3.27.2009

the road to engaruka







[Transposed from the journal I kept while in Africa]

I board Peace Kiazi, which translates to Peace Potato, bound for Engaruka. A turn north takes us onto a washboard road. The seat vibrates me like an expensive salon chair would in the States. Soon, the Maasai and giraffes are as common as street lights and stop signs on my daily drive to work. Two chickens in a closed cardboard box cluck on a rack above my head.

Across from me, a man's decorated earlobes hang inches from his shoulders. He's beautiful. At our stop in Selela - the one stop on the two-hour trip from Mto Wa Mbu - children reach toward my window, then turn their palms up.
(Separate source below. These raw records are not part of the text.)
DFT results

At the r²SCAN+D3(BJ) level, Sr2CdS3 (Immm) (remark: doubtful) shows a m_h* (harmonic average over directions) of 0.683 m_0.

At the r2SCAN meta-GGA level, ScBr2I (Cmcm) (remark: doubtful) shows a m_h* (harmonic average over directions) of 0.597 m_0.

At the GGA-PBEsol level, ordered Al2Se1.5S1.5 (P1) shows a m_h* (harmonic average over directions) of 1.078 m_0, a modulus of rigidity (Hill average) of 20.93 GPa, an aggregate Young's modulus Y (VRH) of 51.38 GPa, a largest normal-mode wavenumber at the simulation cell's Brillouin-zone center of 436.2 cm-1, an alloy formation enthalpy from the Cc parent compounds Al2Se3 and Al2S3 of 4.796 meV/atom and a polycrystalline Poisson's ratio ν (Hill average) of 0.228.

At the r2SCAN meta-GGA level, CsMg2GaSe4 (I-42m) shows a m_h* (harmonic average over directions) of 0.803 m_0.

According to r2SCAN meta-GGA, KCdSbCl6 (P312) (remark: doubtful) has a m_h* (harmonic average over directions) of 5.552 m_0.

At the DFT-LDA level, Ga4SeS3Te2 (Cm) shows a m_h* (harmonic average over directions) of 0.469 m_0 and an alloy formation enthalpy from the I41md parent compounds Ga2Se2Te and Ga2S2Te of 0.646 meV/atom.

According to vdW-DF3-opt1, HfSeH2 (R-3m) has a m_h* (harmonic average over directions) of 0.537 m_0.

According to r2SCAN meta-GGA, Rb2Mg2H4ClF (I4/mmm) has a m_h* (harmonic average over directions) of 0.694 m_0 and a largest normal-mode wavenumber at the simulation cell's Brillouin-zone center of 1066 cm-1.

At the r²SCAN+rVV10 level, ZnCN2 (R-3m) (remark: doubtful) shows a m_h* (harmonic average over directions) of 0.777 m_0.

At the PBEsol+D3(BJ) level, Ba3Sr3As2PBr3 (Cm) (remark: doubtful) shows a m_h* (harmonic average over directions) of 0.663 m_0.

According to PBEsol+D3(BJ), Cd2AgAlTe4 (I-42m) has a m_h* (harmonic average over directions) of 0.225 m_0.

According to r2SCAN meta-GGA, MgBeZn2Te4 (R3m) has a m_h* (harmonic average over directions) of 0.324 m_0.

At the DFT-LDA level, Au3TaTe4 (P-43m) shows a m_h* (harmonic average over directions) of 0.267 m_0, a modulus of rigidity (Hill average) of 18.54 GPa, an aggregate Young's modulus Y (VRH) of 46.99 GPa, a second-order elastic constant C11 of 61.47 GPa and a second-order elastic constant C12 of 19.76 GPa.

At the r2SCAN meta-GGA level, Ba4SbTe2Cl (I4/mmm) shows a m_h* (harmonic average over directions) of 0.411 m_0.

According to r2SCAN meta-GGA, CuInSTe (I212121) (remark: doubtful: the gap is so narrow that the bands may be inverted) has a m_h* (harmonic average over directions) of 0.127 m_0.

According to r2SCAN meta-GGA, Na6OTe2 (P-3m1) (remark: doubtful) has a m_h* (harmonic average over directions) of 1.063 m_0.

DFT results

RPBE//rev-vdW-DF2 gives the reaction MoO(OH)Br2* → MoO2Br2* + H* on Mo(321) an activation energy from the adsorbed reactant of 0.66 eV.
rev-vdW-DF2 gives the elementary step CH3C(C)CCH3* + * → CH3C(C)CCH2* + H* on Ru(0001) (remark: this method missed its lab check) an activation energy from the adsorbed reactant of 0.33 eV.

Calculated properties

Cu2CdSnSSe3 (Cm) by HSE06 → theoretical HOMO-LUMO gap 0.742 eV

DFT results

evGW@r2SCAN run on CuNCO (P2_1/m, No. 11), under biaxial strain of +0.75% in the (001) plane finished: calculated smallest direct gap = 5.678 eV
OFR2 run on MnPt2Sn (Fm-3m, No. 225) finished: density of states within about 0.2 eV of the Fermi level = 0.466 states/eV per atom, mean Fermi velocity = 7.232 10⁵ m/s, spin polarisation near the Fermi level = -18.29 %, largest spin moment on one atom = 3.922 μB
DFT (PBEsol) run on LiVRhTl (F-43m, No. 216) (remark: doubtful) finished: static dielectric constant = 60.1
DFT (PBEsol) run on BaIrSiO6 (P312, No. 149), [0001], [11-20] shear strain component = +4.5% (remark: doubtful) finished: energy relative to the unstrained cell = 2.851 meV/atom, shear stress = 1.461 GPa
r2SCAN+D4 run on C4H6N4O3Se2 (P-1) finished: formation energy = -0.14 eV per atom
r2SCAN+D3(BJ) run on Sb4Te3 (R-3m, No. 166), uniaxial strain ∥ [0001]: -1.2% finished: volume = 31.8 Å³ per atom; vs measured: unstrained Sb4Te3 (R-3m): volume 31.50 Å³/atom (293 K, diffraction)
PET-OMat-S (machine-learned potential) run on Na3CaYS4 (P-43m, No. 215) finished: volume = 27.5 Å³ per atom
mBEEF run on La2FeIr4Sn3 (P-4m2, No. 115), constrained to the La2FeIr4Ge3 lattice finished: calculated band gap = 0.00 eV
MACE-MPA-0 (machine-learned potential) run on Ru2PtPdNi4 (Pmm2, No. 25) (remark: without LO-TO splitting) finished: highest zone-center phonon = 210 cm⁻¹
DFT (r2SCAN) run on BaNbP2 (R-3m, No. 166) finished: density = 5.372 g/cm³, mean distance to the nearest neighbour = 2.728 Å, lattice constant a = 3.798 Å, lattice constant c = 21.69 Å, mean distance from the Nb site to its 6 nearest neighbours = 2.597 Å
v2-sregTM run on Sc5SiSe4S (C2/m), -3% biaxial strain in the (001) plane finished: density of states within about 0.4 eV of the Fermi level = 0.230 states/eV per atom
hybrid DFT (HSE06) run on SrAg2GeO4 (I222) finished: calculated band gap = 1.10 eV
DFT (r2SCAN) run on Al4N2AsSb (Pmm2, No. 25), under biaxial strain of -1% in the (100) plane finished: lattice constant b = 7.242 Å, lattice constant c = 5.339 Å
DFT (r2SCAN) run on In3Al4AsBi6 (R3m, No. 160), +1.6% strain along the [0001] axis, no transverse cell relaxation finished: calculated band gap = 0.00 eV
r2SCAN+D3(BJ) run on 1T-TiSe2 (P-3m1, No. 164), uniaxial strain ∥ [1-100]: -0.75% finished: lattice constant a = 3.519 Å, lattice constant c = 6.040 Å, density = 5.252 g/cm³, mean distance to the nearest neighbour = 2.540 Å, shortest distance from Se to its first shell of neighbours = 2.540 Å, longest distance from Se to its first shell of neighbours = 2.546 Å; vs measured: unstrained TiSe2 (1T, P-3m1): a = 3.54, c = 6.01 Å; unstrained TiSe2 (hexagonal, P-3m1): density 5.26 g/cm³
DFT (PBEsol) run on ZrTaGaC (P-3m1, No. 164), P-3m1 site ordering, fraction of unlike pairs = 0% finished: density of states within about 0.4 eV of the Fermi level = 0.346 states/eV per atom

I'm not sure if they are begging or saying hello. I reach for a young girl's hand. She jumps to touch mine and squeals when our hands brush. Bags, bananas and more pass through the bus windows from one pair of hands to the next.

Entering Engaruka I pay an entrance fee of 5000 shillings (about $4). It's mzungu (White) price, for which I receive a receipt. Some leave the bus. Others board. We ride to the last stop. I sit inside the pages of National Geographic magazine. Covered Muslims, Maasai warriors and other indigenous faces with dark eyes stare at me. Huts with thatched roofs and mud and stick walls blanket the landscape. I remind myself to inhale and exhale. I don't think I've ever been this far from home.